In the C++ submission, which header file is included with quotation marks instead of angle brackets?

▸ STUDY TEXT:
================
이 제출은 이전 버전의 oj.uz에서 채점하였습니다. 현재는 제출 당시와는 다른 서버에서 채점을 하기 때문에, 다시 제출하면 결과가 달라질 수도 있습니다.
#include "aliens.h"
// author : sentheta aka vanwij
#include<iostream>
#include<iomanip>
#include<algorithm>
#include<cassert>
#include<random>
#include<chrono>
#include<cmath>
#include<string>
#include<vector>
#include<bitset>
#include<queue>
#include<stack>
#include<map>
#include<set>
using namespace std;
#define Int long long
#define V vector
#define pii pair<int,int>
#define ff first
#define ss second
mt19937_64 rng(chrono::steady_clock::now().time_since_epoch().count());
#define pow2(x) (1LL<<(x))
#define msb(x) (63-__builtin_clzll(x))
#define bitcnt(x) (__builtin_popcountll(x))
#define nl '\n'
#define _ << ' ' <<
#define all(x) (x).begin(), (x).end()
#define rep(i,a,b) for(int i = (int)(a); i < (int)(b); i++)
================
▸ INFORMATION:
First-principles data

| compound | space group | method | result |
|---|---|---|---|
| RbPbInBr₆ | No. 163 | r2SCAN+rVV10 | energy above hull 45 meV/atom; cohesive energy 2.94 eV/atom; density 4.37 g/cm³; formation energy with spin-orbit coupling -1.189 eV/atom |
| NaO3 | Imm2 | r2SCAN | bulk over shear modulus 2.43; longitudinal sound speed 4.49 km/s; transverse sound speed 2.31 km/s; mean sound speed 2.59 km/s; Debye temperature 328 K; minimum lattice thermal conductivity 0.92 W/(m K) |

orthorhombic Cu2GeSe3 (Imm2), -0.5% biaxial strain in the (010) plane; LDA; mean density of states in a window of roughly ±0.2 eV centred on E$_F$ 0.145 states/eV per atom
BTeF (Amm2); HSE06+D3; ρ 3.389 g/cm^3; mean nearest-neighbour distance 1.602 Å; lattice parameter a 3.527 Å; length of lattice vector b 7.411 Å; c 5.901 Å; average of the 2 shortest interatomic distances from the Te site 2.175 Å
NiY (Cmcm); r2SCAN+rVV10; mean density of states in a window of roughly ±0.2 eV centred on E$_F$ 0.712 states/eV per atom; average Fermi velocity 3.910 10⁵ m/s
NiRhSrBaO$_6$ (F-43m); PET-OMat-S (machine-learned potential); isotropic shear modulus μ (Hill approximation) 61.80 GPa; Hill-averaged Young's modulus 158.6 GPa; stiffness matrix element C11 194.3 GPa; stiffness matrix element C12 85.51 GPa; stiffness matrix element C44 67.29 GPa; polycrystalline Poisson's ratio ν (Hill average) 0.283
caesium hexafluoroosmate(V) (R-3); PBEsol; bulk modulus K 10 GPa
GaZn$_2$Rh (P4/mmm); PBEsol; room-temperature resistivity 22 uOhm cm
V$_3$WZr$_2$ (R-3m); PET-OMat-S (machine-learned potential); bulk modulus K 135 GPa
SrCaAg4S4 (C2/m); PBEsol; shear sound speed (polycrystalline) 2.266 km/s; Debye temperature Θ$_D$ from the average sound velocity 275.6 K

Simulation summary

| Formula | Symmetry | Theory | Result |
|---|---|---|---|
| RaSrMgP2 | Cmc21, no. 36 | r2SCAN+rVV10 | electron mass (along a) 0.21 m_e; electron mass (along c) 0.67 m_e; electron mass (along b) 0.86 m_e |
| Pd2SBr2 | I41/amd, no. 141 | r2SCAN+rVV10 | electron mass (in the ab plane) 1.4 m_e; electron mass (along c) 0.71 m_e |
| K3USb3Se8 | R-3m, no. 166 | r2SCAN+rVV10 | electron mass (in the ab plane) 1.1 m_e; electron mass (along c) 7.2 m_e |
| C16H28Cu4I4N4O2S2 | P-1, no. 2 | r2SCAN+rVV10 | electron mass (at 16° from c) 1.3 m_e; electron mass (at 13° from the normal to the bc plane) 2.6 m_e; electron mass (at 29° from [1−1−1]) 4.5 m_e |
| Aurivillius-phase CaBi4Ti4O15 | Cmc21, no. 36 | r²SCAN | electron mass (along c) 0.90 m_e; electron mass (along b) 1.0 m_e |
| Ni5(Se2O5)2(HSeO3)2Cl4 | C2/c, no. 15 | r2SCAN+U | electron mass (at 19° from the normal to the ab plane) 3.9 m_e; electron mass (along b) 5.7 m_e; electron mass (at 19° from a) 18 m_e |
| ordered Rb0.5Li0.5PmSe2 | Cmcm, no. 63 | r2SCAN+rVV10 | electron mass (along a) 0.27 m_e; electron mass (along b) 0.73 m_e; electron mass (along c) 1.8 m_e |
| NaMoP2O7 | P21/c, no. 14 | r2SCAN+U | electron mass (at 9° from a) 1.9 m_e; electron mass (at 9° from the normal to the ab plane) 3.0 m_e; electron mass (along b) 3.3 m_e |
| C16H32N4O8S2 | P-1, no. 2 | r2SCAN+rVV10 | electron mass (at 10° from a) 22 m_e |
| AmB4O7 | Pmn21, no. 31 | r²SCAN | electron mass (along a) 0.83 m_e; electron mass (along c) 0.92 m_e; electron mass (along b) 1.5 m_e |
| Na2Tl2MnO6 | C2/m, no. 12 | r²SCAN | electron mass (at 2° from a) 0.33 m_e; electron mass (along b) 0.40 m_e; electron mass (at 2° from the normal to the ab plane) 1.0 m_e |
| KLiTlBi | R3m, no. 160 | r2SCAN+rVV10 | electron mass (in the ab plane) 0.25 m_e; electron mass (along c) 0.32 m_e |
DFT results

At the PBEsol+U level, MgCdZn2S4 in P3m1 shows an electron band mass of 0.19 m0.
At the r2SCAN level, sodium zinc orthosilicate in C222₁ shows an electron band mass of 0.43 m0.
Within GGA-PBEsol, AuScS2 (R-3m) is found to have a hole effective mass (harmonic mean over directions) of 0.382 m₀, a G_H of 17.21 GPa, a Young's modulus E in the Hill approximation of 47.72 GPa, a C11 of 78.21 GPa and a C12 of 35.13 GPa.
DFT results

The (100) surface of Ag3CuIn (Pnma) (3.5 Å film) was studied in r2SCAN meta-GGA, where its density of states within about 0.2 eV of the Fermi level equals 0.438 states/eV per atom.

- rutile (titanium dioxide), hydrogen at an interstitial site next to hydrogen at an interstitial site (H_i–H_i), charge 0, spin 1, about C1 symmetry, nucleus: Ti with 6 O at 1.98 to 2.04 Å, with the most spin: DD-PBE0 on HSE06 geometries (remark: hardly checked against measurements for such a metal; much of the isotropic part may be the PAW potential's error; the orbital term is left out, and may be large) ⁴⁷Ti isotropic hyperfine coupling constant 11.5 MHz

Calculated properties

We ran PET-MAD-S 1.6 (machine-learned potential) on Ru in Cmcm and found that its atomic volume is 14 Å^3/atom. When Ru (P63/mmc) is measured, the volume is 13.55 Å³/atom (diffraction).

DFT results

Calculations on a freestanding (101)-oriented tetragonal ZrO2 (P42/nmc) thin film with a thickness of 6 cation layers (Miller indices based on a 3.6 × 3.6 × 5.2 Å unit cell, unpassivated, 2 La_Zr + 1 V_O per 45 Å² cell, La in the surface cation layer) with r2SCAN on r2SCAN+rVV10 geometries (remark: not checked against measurements) yield an E_sol (from h-La2O3, releasing m-ZrO2) of -0.936 eV per La and a dopant-induced shift in the vacuum-level step ΔE_vac (dopant side minus far side) of -0.43 eV.

Calculations on a freestanding (101)-oriented tetragonal HfO2 (P42/nmc) thin film with a thickness of 6 cation layers (indexed on a 3.6 × 3.6 × 5.2 Å cell, bare, doped with 1 La for Hf and 1 F for O per 45 Å² cell, dopants in the second cation layer) with r2SCAN+rVV10 (remark: not checked against measurements; the doped film is only metastable) yield a solution energy (taking up hexagonal La2O3 and HF and giving off monoclinic HfO2 and H2O) of -1.188 eV per La and a dopant-induced shift in the vacuum-level step ΔE_vac (dopant side minus far side) of 0.41 eV.

Calculations on a free-standing (001) slab of polar orthorhombic (Pca21) Hf0.5Zr0.5O2 with 6 cation layers (polar axis c, Hf and Zr in alternate planes, 1×2 cell, with 2 × (OH⁻ added on the positive face and H⁺ added on the negative face), doped with 1 La for Hf and 1 interstitial H per 53 Å² cell, dopants in the outermost cation layer at the polarization's negative face) with r2SCAN+rVV10 (remark: not checked against measurements) yield an energy of solution of hexagonal La2O3 with uptake of H2O and formation of monoclinic HfO2 of -2.251 eV per La.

DFT results

Compound & Symmetry & Functional & Mean atomic volume [Å³/atom] \\
\hline
ZnSiBi2 & R3m, No. 160 & GGA-PBE & 31.9 \\
HfZrO4 & P2_1/m, No. 11 & GGA-PBE & 11.4 \\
Crystal, Symmetry, Theory, Result
WNb4, I4/m, PBEsol+DMFT, calculated band gap 0.00 eV
Fe2CoMn3Ni2, R3m, r2SCAN meta-GGA, density of states within about 0.2 eV of the Fermi level 0.808 states/eV per atom; spin polarisation near the Fermi level -61.79 %; largest spin moment on one atom 3.683 μB
InPd3, Pm-3m, WC, elastic constant C44 76.52 GPa; Poisson's ratio (Hill average) 0.375; longitudinal speed of sound in a polycrystal 4.485 km/s; transverse speed of sound in a polycrystal 2.007 km/s; elastic Debye temperature 268.8 K
Mo2Zr3HfSi4, Cm, r2SCAN meta-GGA, volume 17.0 Å³ per atom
Calculated properties

Measurements on Sc (P63/mmc) find a work function of 3.6 eV. the (10-11) hcp Sc surface (5.0 Å film) was studied in DFT (r2SCAN), where its work function φ equals 3.35 eV.

monoclinic SnGe7C4 (space group Cm, #8) was studied in DFT (PBE), where its N(E) within ~0.4 eV of EF equals 0.139 states/eV per atom.

Within DFT (PBEsol), the (100) facet of tetragonal cadmium mercury telluride (Cd4HgTe5) (space group I-4, #82) (15.4 Å film) is found to have a ⟨dNN⟩ of 2.746 Å, a distance between the top and bottom atomic planes of the slab of 14.88 Å and a min. internuclear distance of 2.649 Å.

The (001) surface of Na3SbS4 (space group I-43m) (17.8 Å film) was studied in DFT (r2SCAN), where its ⟨dNN⟩ equals 2.559 Å, its distance between the top and bottom atomic planes of the slab equals 17.07 Å and its min. internuclear distance equals 2.335 Å.

Measurements on ZnGeN2 (Pna21) find a band gap of 3.4 eV (direct). Within DFT (PBEsol), ZnGeN2 (space group P21/c) is found to have a computed direct gap Eg,dir of 1.628 eV.

the (001) monoclinic GeSiO4 surface (space group P2_1, #4) (21.4 Å film) was studied in DFT (LDA), where its EA equals 5.94 eV.

Within DFT (r2SCAN), a neutral H interstitial in HfZr2TiO8 (space group Pm) (24-atom cell, from the pure elements) (remark: doubtful: it includes the strain energy of another functional's geometry) is found to have an E_form of 2.69 eV.

The (010) facet of orthorhombic barium silver titanium sulfide (BaAg2TiS4) (space group I222, #23) (10.5 Å film) was studied in hybrid DFT (HSE06), where its ionization energy equals 6.00 eV.

Within DFT (PBE), the (100) orthorhombic intermetallic VW surface (space group Cmmm, #65) (6.2 Å film) is found to have a work function φ of 4.01 eV.

the (110) tetragonal SnSiGe2 surface (space group I-42d, #122) (4.2 Å film, hydrogen-capped) was studied in DFT (PBE), where its EA equals 3.19 eV.

Within DFT (r2SCAN), Sc substituting for La in Ba2LaNbO6 (space group C2/m) (1 in 4) (remark: doubtful: it includes the strain energy of another functional's geometry) is found to have a ΔE_sub of -0.69 eV.

Within hybrid DFT (HSE06), a sheet of SbVSe4 is found to have a computed bandgap of 0.00 eV.

Within DFT (PBEsol), a Ca_La[0] center in rhombohedral intermetallic Ca3La3Pb2 (space group R-3m, #166) (32-atom cell, from the pure elements) is found to have an E_form of 0.18 eV.

Within DFT (r2SCAN), a Sn_S[0] center in trigonal MgSn2SSe2 (space group P-3m1, #164) (24-atom cell) is found to have a mean outward relaxation of the nearest neighbours around the defect of 0.024 Å and a maximum change in position of a host atom of 0.158 Å.

Within DFT (PBEsol), the (100) surface of CaMnSi (space group P4/nmm) (9.7 Å film) is found to have a ⟨dNN⟩ of 2.509 Å, a distance between the top and bottom atomic planes of the slab of 8.151 Å and a min. internuclear distance of 2.265 Å.

A nanosheet of trigonal PtSeTe (space group P3m1, #156) (1 layer) was studied in PBE+D3(BJ), where its computed direct gap Eg,dir equals 1.282 eV.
================
▸ RESPONSE TO THIS TASK: The header file is aliens.h.